Diving in a Kelp Forest on a good day, when the water is clear, is like moving effortlessly through any dense forest on land – except you can fly. ...Read More
My first ventures into the underwater world were in a Kelp Forest off the coast of San Diego, California. It was there that I was first inspired to view the ocean as the last frontier – a place of discovery. Sadly, we know more about the planets in our solar system than we do about our own ocean. With around 70% of our planet being ocean, it seems astonishing that more than 80% is unexplored.
Photographing the Kelp Forest in extreme resolution was always a plan for me, but one that would have to wait until I had a funded project that would allow me to spend the time and resources necessary. Some early tests done in 2001 had told me that this would be one of the most difficult images I could attempt – to build a super resolution image photographed in hundreds or thousands of pieces – of a subject that is immense and constantly in motion.

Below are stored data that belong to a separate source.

N substituting for O (site 2 of 3) in MnAlO3 (P-1) (1 in 18) was studied in r2SCAN+rVV10 (remark: doubtful: it includes the strain energy of another functional's geometry), where its substitution energy equals 4.02 eV.
A Mn_Ir center in A15 V3Ir (1 out of 8) was studied in r2SCAN, where its N(E) within ~0.4 eV of E_F equals 0.646 states/eV per atom.
A two-dimensional (2D) nanosheet of 1T-HfSe2 (4L) was studied in PBE+D3(BJ), where its cleavage energy E_cl equals 0.45 J/m^2.
In experiments on FeB (Pnma), the volume is 8.23 Å³/atom (300 K, diffraction). Within PBE, FeB (Cmcm) is found to have a cell volume per atom of 8.0 Å³/atom.
Measurements on Co (Fm-3m) find a volume of 11.13 Å³/atom (diffraction). dhcp Co (P63/mmc) was studied in PBEsol, where its cell volume per atom equals 10.3 Å³/atom.
Within PBE, a neutral V_Zr center (site 1 of 2) in tetragonal Zr2GeSiO8 (I-4) (calculated in a cell of 24 atoms) is found to have a computed width of the largest electronic gap close to E_F of 3.357 eV and a computed ε(lowest unoccupied) − ε(highest occupied) of 0.023 eV.
orthorhombic BC2N (P222_1) (ε_biaxial = -0.8%, strain plane (010)) was studied in PBEsol, where its cell length a equals 3.553 Å, its cell length b equals 3.639 Å and its c equals 3.559 Å.
Within PBEsol, monoclinic MgZn3Si4O12 (C2) is found to have a cell volume per atom of 14.0 Å³/atom.
Within PBEsol, an As_S center (next to 1 Hg and 3 Zn) in trigonal CdHgZn2S4 (P3m1) (+2.4% equibiaxial strain parallel to (0001), As doping level 25%) is found to have a computed ε(lowest unoccupied) − ε(highest occupied) of 0.000 eV.
A (11-20)-oriented surface of trigonal TaWMo (P3m1) (6.8 Å thick) was studied in PBEsol, where its vacuum work function equals 4.80 eV.
Within PBEsol, SnGe (F-43m) is found to have a cell volume per atom of 29.2 Å³/atom.
Within PBE, a (010)-oriented surface of orthorhombic NbW (Cmmm) (4.6 Å thick) is found to have a surface energy per unit area of 2.65 J/m^2.
Pt substituting for Cu in AuCuSb2 (P-3m1) (1 in 9) was studied in PBEsol, where its substitution energy equals -0.90 eV.
A neutral V_Mo center (site 1 of 4) in monoclinic Mo4Se3S5 (Cm) (24-site supercell, all Δμ = 0 relative to the elemental phases) was studied in r2SCAN+D3(BJ), where its formation enthalpy equals 5.74 eV.
Within r2SCAN, a neutral V_N center in trigonal Hf3CN2 (P-3m1) (calculated in a cell of 24 atoms) is found to have an average outward displacement of the defect's nearest neighbors of 0.030 Å and a largest displacement magnitude among host-lattice atoms of 0.038 Å.
Within PBE, a neutral Hf vacancy (site 1 of 2) in Hf4Ni4PbSi3 (P-43m) (24-atom cell, from the pure elements) (remark: doubtful: it includes the strain energy of another functional's geometry) is found to have a formation enthalpy of 4.61 eV.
melt-quenched amorphous InGaZnO4 (quench rate 270 K/ps), O atom (bonded to 1 Ga and 2 Zn; 1.72 Å from the defect) at interstitial H (charge -1; as a hydroxyl; nearest metals Ga at 2.6 Å, Zn at 2.6 Å, Ga at 2.7 Å, Zn at 2.7 Å and In at 3.0 Å) by r²SCAN (remark: not checked against measurements; a learned potential made the glass; it may ionize in a larger cell; metals trap two of the electrons, and in HSE06 such forms are almost never as stable as charge +1; includes a lasting rearrangement of the glass; without the cell's charged background, about 0.2 eV higher per unit of positive charge; with the core hole its sign may differ) → initial-state O 1s core-level binding energy shift relative to the O average in the defect-free film 0.28 eV, O 1s binding energy shift in the initial-state approximation, relative to the same atom without the defect 0.95 eV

DFT results

antipolar orthorhombic ZrO₂ (Pbca) with 12.5 cat.% Gd, 6.25 cat.% Ce and charge-compensating oxygen vacancies (3.12% of O sites), zero external stress, random alloy modelled by one Zr₂₆Gd₄Ce₂O₆₂ SQS by HSE06 on r²SCAN+rVV10 geometries (remark: not checked against measurements; the antipolar phase is strongly distorted; 4f levels left out) => theoretical Eg (counting any defect levels) 3.68 eV
baddeleyite-type hafnium(IV) oxide, Auᵢ, charge +2, spin 1/2, about Ci symmetry, nucleus: O with 1 Au at 2.10 Å and 3 Hf at 2.18 to 2.21 Å, 2.1 Å from the atom with the most spin, mean of 2 alike by HSE06 (remark: this charge is never the stable one) => integrated p spin density inside the atomic PAW sphere 0.121 electrons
AlIn3O6 [R3] (ε_biax = -1.6% in the (0001) plane) was studied in HSE03, where its theoretical minimum direct band gap equals 3.116 eV.

Ba2LaNbO6 [Fm-3m] was studied in PET-OMat-S (machine-learned potential) (remark: without LO-TO splitting), where its top zone-centre optical mode equals 768 cm⁻¹.

KCu2Se2 [I4/mmm] was studied in PBEsol, where its theoretical electronic band gap equals 0.0 eV.

Within PBE+D3(BJ), Mo4SSe5Te2 [Pm] (uniaxial strain ε = -2.25% along [010]) is found to have a CBM effective mass of 0.54 m_e.

Within Tersoff (force field), Ge3Si5 [Pmm2] (remark: without LO-TO splitting) is found to have a top zone-centre optical mode of 510 cm⁻¹.

Within PBE, YIn2N3 [Immm] (remark: doubtful: the gap is so narrow that the bands may be inverted) is found to have a hole conductivity effective mass (directional harmonic mean) of 0.461 m_e.

Within PBE, ScInGa2O6 [R3] (uniaxial [1-100] strain of -3.6%, laterally clamped) is found to have a theoretical minimum direct band gap of 3.138 eV.

Within PBEsol, Lu2SbBi [R-3m] is found to have a density of states within about 0.2 eV of the Fermi energy of 0.156 states/eV per atom and a Fermi-surface average of v_F of 7.536 10⁵ m/s.

Within HSEsol, cubic LaInO3 is found to have a theoretical electronic band gap of 3.2 eV.

Within vdW-DF-C09, Ni3PSn2Cl [R3m] is found to have a density of states within about 0.2 eV of the Fermi energy of 0.506 states/eV per atom.

Within RPBE+U, gaspéite (NiCO3) (remark: not the ground state) is found to have a largest local magnetic moment (spin contribution) of 1.851 μ_B. Experimentally, it has an ordered moment of 1.9 μB (for Ni, at 4.5 K, by neutron diffraction, on a powder).

A 2D form of Cd2BiI was studied in PBE, where its heat of formation equals -0.2 eV atom⁻¹.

DFT results

formula, symmetry, functional, result
Ba2AlSbO6, Fm-3m, r2SCAN, density 6.81 g/cc; atomisation energy per atom 5.43 eV per atom
La2GeTe, R-3m, PBE, atomic volume 32.8 Å³ per atom
F6 Mn1 Zr1, "Imma, orthorhombic", r2SCAN, total magnetic moment per atom 0.00 μB per atom
YRh5, F-43m, PBE, formation energy from the elements -0.18 eV per atom
Cr1 Mn3 O8 Rb1, "R3m, rhombohedral", r²SCAN+rVV10, total magnetic moment per atom 0.00 μB per atom
Ga1 La2 Mn1 O6, "P2₁/c, monoclinic", PBE, density 6.67 g/cc; energy above the convex hull of competing phases 36 meV per atom; atomisation energy per atom 5.99 eV per atom
Ga1 Nb5 Zr2, "P4/mmm, tetragonal", PBE, shear modulus G 25 GPa; modulus of elasticity in tension 71 GPa
Be1 Ca1 O4 Si1, "P-1, triclinic", r2SCAN, density 3.07 g/cc; energy above the convex hull of competing phases 10 meV per atom; atomisation energy per atom 6.32 eV per atom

{"formula": "Ca2CoPt3", "sg": "C2/m", "xc": "hybrid DFT (HSE06)", "formation energy from the elements [eV per atom]": -0.89}
{"formula": "AuIrSe2", "sg": "R-3m", "xc": "hybrid DFT (HSE06)", "volume [Å³/atom]": 22.2}
{"formula": "Ti6O", "sg": "P-31m", "case": "(11-20)-plane biaxial strain: +2%", "xc": "GFN1-xTB (tight binding)", "remark": "without LO-TO splitting", "ω_max(Γ) [cm⁻¹]": 305}
{"formula": "HfTi3Rh4As4", "sg": "P-43m", "xc": "hybrid DFT (HSE06)", "volume [Å³/atom]": 17.0}
{"formula": "MoPd2Au2", "sg": "P-3m1", "xc": "DFT (PBEsol)", "compression modulus [GPa]": 196}
{"formula": "Hf2S3", "sg": "R-3m", "xc": "DFT (LDA)", "volume [Å³/atom]": 19.0}
{"formula": "HfZr5C3N3", "sg": "P3m1", "xc": "DFT (r2SCAN)", "volume [Å³/atom]": 12.5}
{"formula": "Rb2AgIrCl6", "sg": "I4/m", "xc": "DFT (r2SCAN)", "remark": "without LO-TO splitting", "ω_max(Γ) [cm⁻¹]": 328}
{"formula": "In3As2Sb", "sg": "Imm2", "xc": "DFT (PBEsol)", "remark": "without LO-TO splitting", "ω_max(Γ) [cm⁻¹]": 214}
{"formula": "Ta6CN5", "sg": "P-31m", "xc": "rSCAN", "volume [Å³/atom]": 10.7}
{"formula": "SrLa2Se3", "sg": "P-3m1", "xc": "PET-OMat-S (machine-learned potential)", "elastic tensor component C44 [GPa]": 45.50, "VRH Poisson's ratio": 0.279, "polycrystalline longitudinal sound velocity [km s⁻¹]": 4.027, "aggregate shear-wave velocity VS [km s⁻¹]": 2.230, "θD from the mean sound velocity [K]": 239.9}
{"formula": "HfTi2Mo", "sg": "Immm", "case": "at the lattice parameters of HfTi2Cr", "xc": "LAK", "N(E) within ~0.2 eV of EF [states/eV per atom]": 0.981, "⟨vF⟩ [10⁵ m/s]": 3.286}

an O vacancy in amorphous InGaZnO4 (cooled at 3 K/ps), mean over sites by r2SCAN (remark: a learned potential made the glass; probably too shallow; leaves out levels buried in the valence band, so may be too shallow; some of its traps are shallow in r2SCAN, and may ionise in a larger cell) => E_d − E_C (filled KS defect level), q = 0 -0.84 eV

{"formula": "B1 CaTe", "xc": "HSEsol", "elastic constant C33 [GPa]": 94.3, "elastic constant C44 [GPa]": 20.3, "elastic constant C66 [GPa]": 20.3}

hexagonal hafnium aluminum carbide (Hf3Al3C5) (space group P63/mmc), (0001) surface by RPBE (remark: on the Al side of (0001), with the saddle 0.32 eV below the gas) => dissociative adsorption barrier of gas-phase CO (RPBE) 0.00 eV
monoclinic scandium hafnium nitride (Sc2Hf3N4) (space group C2/m), (010) surface by RPBE (remark: on (010), with the saddle 2.77 eV below the gas) => dissociative adsorption barrier of gas-phase CO (RPBE) 0.00 eV
tetragonal hafnium titanium nitride (HfTi4N4) (space group I4/m), (001) surface by RPBE (remark: on (001), with the saddle 1.57 eV below the gas) => dissociative adsorption barrier of gas-phase CO (RPBE) 0.00 eV
CaBe2Ge2-type As2LaNi2(112) surface by RPBE (remark: on (112), next to La and Ni) => dissociative adsorption barrier of gas-phase CO (RPBE) 1.45 eV, dissociation barrier of adsorbed CO (RPBE) 2.80 eV, ETS for CO dissociation in RPBE 1.45 eV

Calculated properties

* 4H-SiC [P6$_{3}$mc], carbon–silicon divacancy (Va$_{C}$–Va$_{Si}$), 4H polytype, charge -3, spin 1/2, on the hexagonal site of C and the quasi-cubic site of Si, about Cs symmetry, nucleus: Si with 3 C at 1.87 to 1.90 Å, with the most spin: HSE06 hybrid DFT (remark: the isotropic part lacks core polarization) Si-29 contact hyperfine constant -423 MHz, silicon-29 dipolar hyperfine coupling constant (A∥ − A$_{iso}$)/2 -49.6 MHz
* diamond cubic Si, Zn–Zn complex (Zn$_{Si}$–Zn$_{Si}$), charge -1, spin 1/2, about C2h symmetry, nucleus: Si with 4 Si at 2.35 to 2.36 Å, 3.81 Å from the atom with the most spin, mean of 4 alike: DD-PBE0 on HSE06 geometries (remark: probably depends on the cell's size; the isotropic part lacks core polarization) Si-29 contact hyperfine constant -4.62 MHz, silicon-29 dipolar hyperfine coupling constant (A∥ − A$_{iso}$)/2 -2.47 MHz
Computed values

We ran PET-OMat-S+D3(BJ) (machine-learned potential) on tetragonal HfO2 (remark: without LO-TO splitting) and found that its highest zone-center phonon is 670 cm-1. In the lab, HfO2 (monoclinic, P21/c) shows a highest zone-centre phonon of 774 cm⁻¹ (highest Raman-active mode, Raman spectroscopy).
We ran GGA-PBEsol on rutile GeO2 in P42/mnm (+1.6% uniaxial strain along [100]) (remark: without LO-TO splitting) and found that its highest zone-center phonon is 820 cm-1. When unstrained GeO2 (rutile, P42/mnm) is measured, the highest zone-centre phonon is 870 cm⁻¹ (single crystal, B2g, Raman).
DFT (r2SCAN) predicts that CrV$_{3}$O$_{9}$ in C2/c, No. 15 has a density of 2.98 g/cm³, an energy above competing phases of 15 meV/atom and a cohesive energy of 5.80 eV/atom.
DFT (r2SCAN) gives Rb$_{4}$Ir$_{4}$Pt$_{4}$Ge$_{3}$SiAs$_{4}$ in P4mm, No. 99 a density of 8.71 g/cm³.
r²SCAN+U+rVV10 predicts that Cu$_{3}$O$_{2}$(O$_{2}$) in P$\bar{1}$, No. 2 has a density of 6.09 g/cm³ and an energy above competing phases of 102 meV/atom.
DFT (r2SCAN) gives CuTiS$_{2}$ in R3m, No. 160 (nonmagnetic calculation) a density of 4.45 g/cm³, a cohesive energy of 4.73 eV/atom and a states at Fermi level of 0.525 per eV per atom.
r²SCAN+rVV10 predicts that Y4O4NF in P-3m1 has a density of 5.37 g/cm³ and a cohesive energy of 6.96 eV/atom.
DFT (r2SCAN) gives Au$_{4}$Ge$_{3}$P$_{5}$ in P1, No. 1 a density of 8.17 g/cm³, an energy above competing phases of 19 meV/atom, a cohesive energy of 3.67 eV/atom and a states at Fermi level of 0.16 per eV per atom.
DFT (r2SCAN) gives Sc$_{3}$InHfN$_{5}$ in R3m, No. 160 a density of 7.10 g/cm³, an energy above competing phases of 84 meV/atom, a cohesive energy of 6.17 eV/atom and a states at Fermi level of 0.09 per eV per atom.
DFT (r2SCAN) gives YPaAs$_{2}$ in R$\bar{3}$m, No. 166 a density of 7.90 g/cm³, an energy above competing phases of 18 meV/atom, a cohesive energy of 5.56 eV/atom and a states at Fermi level of 0.64 per eV per atom.
DFT (r2SCAN) gives Be$_{2}$GaPN$_{4}$ in Pmn2$_{1}$, No. 31 a density of 4.23 g/cm³, an energy above competing phases of -15 meV/atom and a cohesive energy of 5.18 eV/atom.
DFT (r2SCAN) predicts that Mo$_{3}$Ni$_{3}$C in Fd$\bar{3}$m, No. 227 has a density of 9.52 g/cm³, an energy above competing phases of 45 meV/atom, a cohesive energy of 5.54 eV/atom and a states at Fermi level of 1.10 per eV per atom.
r²SCAN+U predicts that HgCrO$_{4}$ in P2$_{1}$/c, No. 14 has a density of 6.06 g/cm³ and an energy above competing phases of -14 meV/atom. Measurements on it find a density of 6.14 g/cm³.
r²SCAN+rVV10 gives KAgSc2O4 in P-3m1 a density of 4.61 g/cm³ and a cohesive energy of 5.79 eV/atom.
r²SCAN+rVV10 gives Rh$_{2}$ZnTe in Fm$\bar{3}$m, No. 225 a density of 10.76 g/cm³, an energy above competing phases of 271 meV/atom, a cohesive energy of 4.11 eV/atom and a states at Fermi level of 0.88 per eV per atom.
r²SCAN+U predicts that Zn11Fe6Ti6O32 in R32 has a density of 5.13 g/cm³ and an energy above competing phases of 9 meV/atom.
DFT (PBEsol) gives Na$_{2}$TiO$_{3}$ in Cmc2$_{1}$, No. 36 a density of 2.70 g/cm³ and an energy above competing phases of 31 meV/atom. In experiments on Na2TiO3 (phase not stated), the density is 3.19 g/cm³.
DFT (r2SCAN) gives CaMg3S4 in R-3m a density of 2.65 g/cm³, an energy above competing phases of 24 meV/atom and a cohesive energy of 4.23 eV/atom.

With DFT-r2SCAN, we obtain for AuGeBi (P3m1) a bulk modulus of 30 GPa.

Calculations on SrCoCu2O4 (No. 123) with DFT-PBEsol yield a bulk modulus of 91 GPa.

In 2012, a commission gave me the opportunity create a series of extreme resolution images of California Giant Kelp Forests. Diving for months in California’s Channel Islands followed by months of assembling the imagery, the Kelp Forest Collection came to life. The commissioned image, a 3 Gigapixel composite image of a Kelp Forest on San Clemente Island composed of over 1200 individual images now adorns the 130 foot wide wall of architectural glass in front of the Aquarium of the Pacific in Long Beach, California.